(Passage provided)

The land company, having already spent $300,000 for its title and fully as much more on improvements, demurred and the course was taken to court. After hanging fire for years a financial settlement was made with all the descendants of the original settlers except three children and a grandson of Lemieux, the latter's son Frank Jr., having died leaving a son, Phillip.  A daughter of the original Lemieux, Mrs. Mary La Vierge making a settlement over the land concerned. The three other children contesting the case were Peter and John Lemieux and Mrs. Martineau.

Including in the settlement the steel concern made with the Indians was an agreement that the land company would remove the Indian dead from a cemetery, which stood in the way of its proposed docks, to the Nemadji River Cemetery in Superior's East End. This was done in 1918 and further plans for improvements started by the Steel Corporation's subsidiary.

(End Passage provided)

§ Task requirements: According to the passage on the land company and the Lemieux descendants, to which cemetery did the company agree to remove the Indian dead?

(Input data)

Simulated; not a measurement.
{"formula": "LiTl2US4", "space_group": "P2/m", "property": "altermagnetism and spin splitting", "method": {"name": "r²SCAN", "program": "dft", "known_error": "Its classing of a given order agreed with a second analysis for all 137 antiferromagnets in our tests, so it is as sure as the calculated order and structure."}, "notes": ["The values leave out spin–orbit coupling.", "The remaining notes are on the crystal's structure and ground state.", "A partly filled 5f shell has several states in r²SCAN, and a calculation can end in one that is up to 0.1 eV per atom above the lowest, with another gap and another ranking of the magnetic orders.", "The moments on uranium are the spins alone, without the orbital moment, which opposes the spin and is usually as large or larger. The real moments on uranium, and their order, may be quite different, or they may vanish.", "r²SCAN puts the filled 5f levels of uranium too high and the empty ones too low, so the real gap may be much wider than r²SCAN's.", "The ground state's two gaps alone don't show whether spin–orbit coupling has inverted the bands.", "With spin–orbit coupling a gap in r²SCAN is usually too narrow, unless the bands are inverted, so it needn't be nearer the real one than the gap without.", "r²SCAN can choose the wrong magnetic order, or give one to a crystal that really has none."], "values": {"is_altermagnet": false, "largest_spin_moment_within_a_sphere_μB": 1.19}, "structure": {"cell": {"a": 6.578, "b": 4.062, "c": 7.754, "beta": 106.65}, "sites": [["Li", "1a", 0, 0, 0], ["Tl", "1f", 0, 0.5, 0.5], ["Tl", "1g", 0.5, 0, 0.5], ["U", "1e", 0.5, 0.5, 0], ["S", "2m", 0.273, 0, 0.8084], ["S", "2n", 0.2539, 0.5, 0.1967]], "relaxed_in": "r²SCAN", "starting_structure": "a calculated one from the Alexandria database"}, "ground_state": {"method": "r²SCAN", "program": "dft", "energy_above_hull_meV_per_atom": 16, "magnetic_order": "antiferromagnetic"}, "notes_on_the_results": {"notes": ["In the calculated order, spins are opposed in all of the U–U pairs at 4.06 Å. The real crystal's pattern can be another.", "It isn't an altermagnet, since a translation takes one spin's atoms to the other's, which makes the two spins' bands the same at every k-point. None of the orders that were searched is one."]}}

(End Input data)
(Input data)

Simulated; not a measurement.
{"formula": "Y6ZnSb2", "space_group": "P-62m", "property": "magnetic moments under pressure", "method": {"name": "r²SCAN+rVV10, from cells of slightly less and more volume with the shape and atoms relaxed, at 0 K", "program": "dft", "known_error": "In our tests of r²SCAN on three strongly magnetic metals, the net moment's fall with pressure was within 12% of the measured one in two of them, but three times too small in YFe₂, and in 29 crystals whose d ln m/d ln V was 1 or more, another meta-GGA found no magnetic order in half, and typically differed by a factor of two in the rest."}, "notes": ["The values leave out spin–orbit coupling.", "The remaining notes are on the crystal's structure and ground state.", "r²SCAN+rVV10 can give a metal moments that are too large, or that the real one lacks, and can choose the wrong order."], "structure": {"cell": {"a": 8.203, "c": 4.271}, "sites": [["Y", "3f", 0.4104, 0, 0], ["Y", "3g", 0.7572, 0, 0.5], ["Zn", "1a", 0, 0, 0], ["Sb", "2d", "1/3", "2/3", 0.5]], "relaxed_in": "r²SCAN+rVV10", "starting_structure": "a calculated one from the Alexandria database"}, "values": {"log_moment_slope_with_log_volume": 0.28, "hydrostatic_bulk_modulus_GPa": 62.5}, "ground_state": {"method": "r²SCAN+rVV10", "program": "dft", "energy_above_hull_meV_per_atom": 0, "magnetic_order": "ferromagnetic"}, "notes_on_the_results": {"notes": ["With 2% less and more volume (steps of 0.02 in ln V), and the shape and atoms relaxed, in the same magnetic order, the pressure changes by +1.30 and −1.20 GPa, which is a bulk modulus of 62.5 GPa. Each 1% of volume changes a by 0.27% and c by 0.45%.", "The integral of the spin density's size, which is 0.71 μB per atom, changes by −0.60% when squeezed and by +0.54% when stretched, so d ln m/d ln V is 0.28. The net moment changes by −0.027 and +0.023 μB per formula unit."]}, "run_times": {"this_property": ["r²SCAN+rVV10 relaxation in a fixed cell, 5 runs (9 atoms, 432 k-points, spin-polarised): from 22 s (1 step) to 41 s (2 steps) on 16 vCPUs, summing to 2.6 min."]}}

(End Input data)

§ Problem solution: The Nemadji River Cemetery in Superior's East End.